→ **Required action**:
Only the lines below, from the one with "Experiment gives it" through the one with "Answer: harmonic average", are to be written out, exactly.

Stored items
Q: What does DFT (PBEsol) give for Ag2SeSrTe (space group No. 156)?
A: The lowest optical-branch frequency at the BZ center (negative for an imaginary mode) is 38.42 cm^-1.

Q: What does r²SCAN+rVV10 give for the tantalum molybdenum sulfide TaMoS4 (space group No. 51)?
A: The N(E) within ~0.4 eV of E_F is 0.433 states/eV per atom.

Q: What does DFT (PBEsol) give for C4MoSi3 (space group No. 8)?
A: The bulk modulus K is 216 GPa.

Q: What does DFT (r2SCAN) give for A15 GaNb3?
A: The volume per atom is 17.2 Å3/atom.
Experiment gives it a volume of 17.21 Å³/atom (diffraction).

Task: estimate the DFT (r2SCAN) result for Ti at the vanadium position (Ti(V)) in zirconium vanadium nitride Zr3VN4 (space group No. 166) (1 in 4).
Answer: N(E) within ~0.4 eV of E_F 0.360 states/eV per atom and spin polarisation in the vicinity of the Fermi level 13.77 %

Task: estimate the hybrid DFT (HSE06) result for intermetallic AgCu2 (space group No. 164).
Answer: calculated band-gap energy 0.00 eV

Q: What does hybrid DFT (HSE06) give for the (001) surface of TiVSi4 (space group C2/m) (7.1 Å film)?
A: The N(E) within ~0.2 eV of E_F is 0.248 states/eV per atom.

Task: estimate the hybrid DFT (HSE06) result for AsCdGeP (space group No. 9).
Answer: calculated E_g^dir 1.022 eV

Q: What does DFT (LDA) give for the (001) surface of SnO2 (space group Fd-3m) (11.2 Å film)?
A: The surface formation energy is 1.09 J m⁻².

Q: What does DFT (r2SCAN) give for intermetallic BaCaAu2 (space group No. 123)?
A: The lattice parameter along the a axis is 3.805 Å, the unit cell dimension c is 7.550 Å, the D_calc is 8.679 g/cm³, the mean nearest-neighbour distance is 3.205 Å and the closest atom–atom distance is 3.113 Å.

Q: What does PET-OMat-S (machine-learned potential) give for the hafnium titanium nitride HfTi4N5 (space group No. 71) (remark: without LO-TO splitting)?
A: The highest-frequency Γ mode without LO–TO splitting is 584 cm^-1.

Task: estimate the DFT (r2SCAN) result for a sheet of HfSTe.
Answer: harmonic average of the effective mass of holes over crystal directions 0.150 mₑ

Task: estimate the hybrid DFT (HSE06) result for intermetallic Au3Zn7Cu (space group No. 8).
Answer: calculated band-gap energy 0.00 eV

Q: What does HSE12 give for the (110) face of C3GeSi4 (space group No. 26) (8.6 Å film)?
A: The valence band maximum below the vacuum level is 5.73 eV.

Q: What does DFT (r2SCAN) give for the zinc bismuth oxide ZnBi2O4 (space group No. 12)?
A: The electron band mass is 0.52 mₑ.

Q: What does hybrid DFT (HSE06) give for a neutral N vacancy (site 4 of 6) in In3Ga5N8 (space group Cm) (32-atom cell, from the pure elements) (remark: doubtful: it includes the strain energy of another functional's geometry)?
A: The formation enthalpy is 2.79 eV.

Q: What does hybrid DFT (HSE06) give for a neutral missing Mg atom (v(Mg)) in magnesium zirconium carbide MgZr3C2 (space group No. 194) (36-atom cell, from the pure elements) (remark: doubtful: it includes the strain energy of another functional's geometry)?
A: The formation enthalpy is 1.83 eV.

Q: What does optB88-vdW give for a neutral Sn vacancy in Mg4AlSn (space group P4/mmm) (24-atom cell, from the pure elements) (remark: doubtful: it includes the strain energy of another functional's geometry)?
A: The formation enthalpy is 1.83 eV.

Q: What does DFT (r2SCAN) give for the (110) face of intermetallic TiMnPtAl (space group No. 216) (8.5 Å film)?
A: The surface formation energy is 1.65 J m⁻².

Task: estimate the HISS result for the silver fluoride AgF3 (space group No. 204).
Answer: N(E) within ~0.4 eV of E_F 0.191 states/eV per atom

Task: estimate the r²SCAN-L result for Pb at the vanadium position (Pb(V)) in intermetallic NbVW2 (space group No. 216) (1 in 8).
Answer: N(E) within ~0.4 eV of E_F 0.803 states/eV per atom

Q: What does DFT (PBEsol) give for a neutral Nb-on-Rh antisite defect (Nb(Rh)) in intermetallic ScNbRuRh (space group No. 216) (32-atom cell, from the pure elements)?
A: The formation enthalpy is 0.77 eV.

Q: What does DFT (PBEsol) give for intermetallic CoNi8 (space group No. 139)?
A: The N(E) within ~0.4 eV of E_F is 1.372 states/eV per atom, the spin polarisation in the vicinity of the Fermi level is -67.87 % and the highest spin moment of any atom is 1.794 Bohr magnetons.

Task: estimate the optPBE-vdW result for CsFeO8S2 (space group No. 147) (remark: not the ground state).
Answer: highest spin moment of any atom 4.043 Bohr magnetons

→ **Solution to this task**:
Experiment gives it a volume of 17.21 Å³/atom (diffraction).

Task: estimate the DFT (r2SCAN) result for Ti at the vanadium position (Ti(V)) in zirconium vanadium nitride Zr3VN4 (space group No. 166) (1 in 4).
Answer: N(E) within ~0.4 eV of E_F 0.360 states/eV per atom and spin polarisation in the vicinity of the Fermi level 13.77 %

Task: estimate the hybrid DFT (HSE06) result for intermetallic AgCu2 (space group No. 164).
Answer: calculated band-gap energy 0.00 eV

Q: What does hybrid DFT (HSE06) give for the (001) surface of TiVSi4 (space group C2/m) (7.1 Å film)?
A: The N(E) within ~0.2 eV of E_F is 0.248 states/eV per atom.

Task: estimate the hybrid DFT (HSE06) result for AsCdGeP (space group No. 9).
Answer: calculated E_g^dir 1.022 eV

Q: What does DFT (LDA) give for the (001) surface of SnO2 (space group Fd-3m) (11.2 Å film)?
A: The surface formation energy is 1.09 J m⁻².

Q: What does DFT (r2SCAN) give for intermetallic BaCaAu2 (space group No. 123)?
A: The lattice parameter along the a axis is 3.805 Å, the unit cell dimension c is 7.550 Å, the D_calc is 8.679 g/cm³, the mean nearest-neighbour distance is 3.205 Å and the closest atom–atom distance is 3.113 Å.

Q: What does PET-OMat-S (machine-learned potential) give for the hafnium titanium nitride HfTi4N5 (space group No. 71) (remark: without LO-TO splitting)?
A: The highest-frequency Γ mode without LO–TO splitting is 584 cm^-1.

Task: estimate the DFT (r2SCAN) result for a sheet of HfSTe.
Answer: harmonic average of the effective mass of holes over crystal directions 0.150 mₑ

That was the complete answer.